**Work instructions:**
Across the whole listing, filter for the string "mostly" and copy every line that has it.

────────────────────────────────────────

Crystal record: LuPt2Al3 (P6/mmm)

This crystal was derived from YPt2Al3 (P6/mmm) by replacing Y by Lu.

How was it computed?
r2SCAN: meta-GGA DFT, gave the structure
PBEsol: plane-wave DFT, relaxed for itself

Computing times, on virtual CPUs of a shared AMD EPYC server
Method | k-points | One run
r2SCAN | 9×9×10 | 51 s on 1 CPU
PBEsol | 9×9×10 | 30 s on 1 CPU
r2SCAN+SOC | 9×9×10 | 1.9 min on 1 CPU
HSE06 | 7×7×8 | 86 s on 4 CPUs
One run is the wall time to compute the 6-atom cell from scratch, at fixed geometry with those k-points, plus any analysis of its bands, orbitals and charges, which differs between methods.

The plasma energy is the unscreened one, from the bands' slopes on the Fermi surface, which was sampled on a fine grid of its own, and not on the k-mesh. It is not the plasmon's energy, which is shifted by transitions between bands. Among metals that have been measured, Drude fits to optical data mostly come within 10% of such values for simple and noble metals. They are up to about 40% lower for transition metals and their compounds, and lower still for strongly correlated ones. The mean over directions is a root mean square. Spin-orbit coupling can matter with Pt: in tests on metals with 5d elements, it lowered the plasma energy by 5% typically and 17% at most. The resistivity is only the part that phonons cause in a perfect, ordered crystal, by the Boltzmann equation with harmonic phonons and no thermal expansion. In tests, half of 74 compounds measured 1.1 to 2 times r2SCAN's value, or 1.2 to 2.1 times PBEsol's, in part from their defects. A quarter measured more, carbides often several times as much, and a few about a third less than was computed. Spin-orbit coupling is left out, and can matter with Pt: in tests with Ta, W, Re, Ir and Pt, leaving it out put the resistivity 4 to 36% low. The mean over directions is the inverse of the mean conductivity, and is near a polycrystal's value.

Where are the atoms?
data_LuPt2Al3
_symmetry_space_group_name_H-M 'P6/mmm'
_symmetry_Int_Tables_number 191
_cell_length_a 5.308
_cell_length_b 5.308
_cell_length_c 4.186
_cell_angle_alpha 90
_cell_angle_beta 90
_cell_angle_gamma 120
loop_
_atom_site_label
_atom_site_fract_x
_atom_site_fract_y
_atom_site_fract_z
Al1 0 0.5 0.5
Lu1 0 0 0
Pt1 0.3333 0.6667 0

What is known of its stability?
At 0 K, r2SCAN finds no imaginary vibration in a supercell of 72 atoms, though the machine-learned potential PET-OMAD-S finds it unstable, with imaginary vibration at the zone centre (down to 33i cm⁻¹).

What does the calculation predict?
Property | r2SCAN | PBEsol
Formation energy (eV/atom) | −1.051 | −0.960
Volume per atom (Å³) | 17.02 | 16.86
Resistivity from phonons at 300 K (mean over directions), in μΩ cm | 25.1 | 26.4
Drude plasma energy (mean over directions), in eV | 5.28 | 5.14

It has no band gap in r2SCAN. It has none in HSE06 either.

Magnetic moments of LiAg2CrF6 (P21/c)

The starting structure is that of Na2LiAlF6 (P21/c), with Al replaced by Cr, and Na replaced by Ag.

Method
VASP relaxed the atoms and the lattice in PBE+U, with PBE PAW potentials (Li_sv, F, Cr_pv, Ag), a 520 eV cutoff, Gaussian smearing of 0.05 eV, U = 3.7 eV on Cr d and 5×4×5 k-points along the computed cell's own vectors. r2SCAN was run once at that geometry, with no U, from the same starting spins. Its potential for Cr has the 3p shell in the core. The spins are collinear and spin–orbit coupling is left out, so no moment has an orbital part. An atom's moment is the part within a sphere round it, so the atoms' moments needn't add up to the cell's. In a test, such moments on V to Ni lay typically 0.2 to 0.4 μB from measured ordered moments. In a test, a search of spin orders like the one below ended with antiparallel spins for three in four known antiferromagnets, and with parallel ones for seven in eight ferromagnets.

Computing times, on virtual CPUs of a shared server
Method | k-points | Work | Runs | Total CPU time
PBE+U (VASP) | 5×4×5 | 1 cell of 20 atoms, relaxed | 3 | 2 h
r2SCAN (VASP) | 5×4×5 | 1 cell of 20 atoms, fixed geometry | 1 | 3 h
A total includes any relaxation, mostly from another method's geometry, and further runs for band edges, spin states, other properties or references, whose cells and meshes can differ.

────────────────────────────────────────

**Task answer:**
The plasma energy is the unscreened one, from the bands' slopes on the Fermi surface, which was sampled on a fine grid of its own, and not on the k-mesh. It is not the plasmon's energy, which is shifted by transitions between bands. Among metals that have been measured, Drude fits to optical data mostly come within 10% of such values for simple and noble metals. They are up to about 40% lower for transition metals and their compounds, and lower still for strongly correlated ones. The mean over directions is a root mean square. Spin-orbit coupling can matter with Pt: in tests on metals with 5d elements, it lowered the plasma energy by 5% typically and 17% at most. The resistivity is only the part that phonons cause in a perfect, ordered crystal, by the Boltzmann equation with harmonic phonons and no thermal expansion. In tests, half of 74 compounds measured 1.1 to 2 times r2SCAN's value, or 1.2 to 2.1 times PBEsol's, in part from their defects. A quarter measured more, carbides often several times as much, and a few about a third less than was computed. Spin-orbit coupling is left out, and can matter with Pt: in tests with Ta, W, Re, Ir and Pt, leaving it out put the resistivity 4 to 36% low. The mean over directions is the inverse of the mean conductivity, and is near a polycrystal's value.
A total includes any relaxation, mostly from another method's geometry, and further runs for band edges, spin states, other properties or references, whose cells and meshes can differ.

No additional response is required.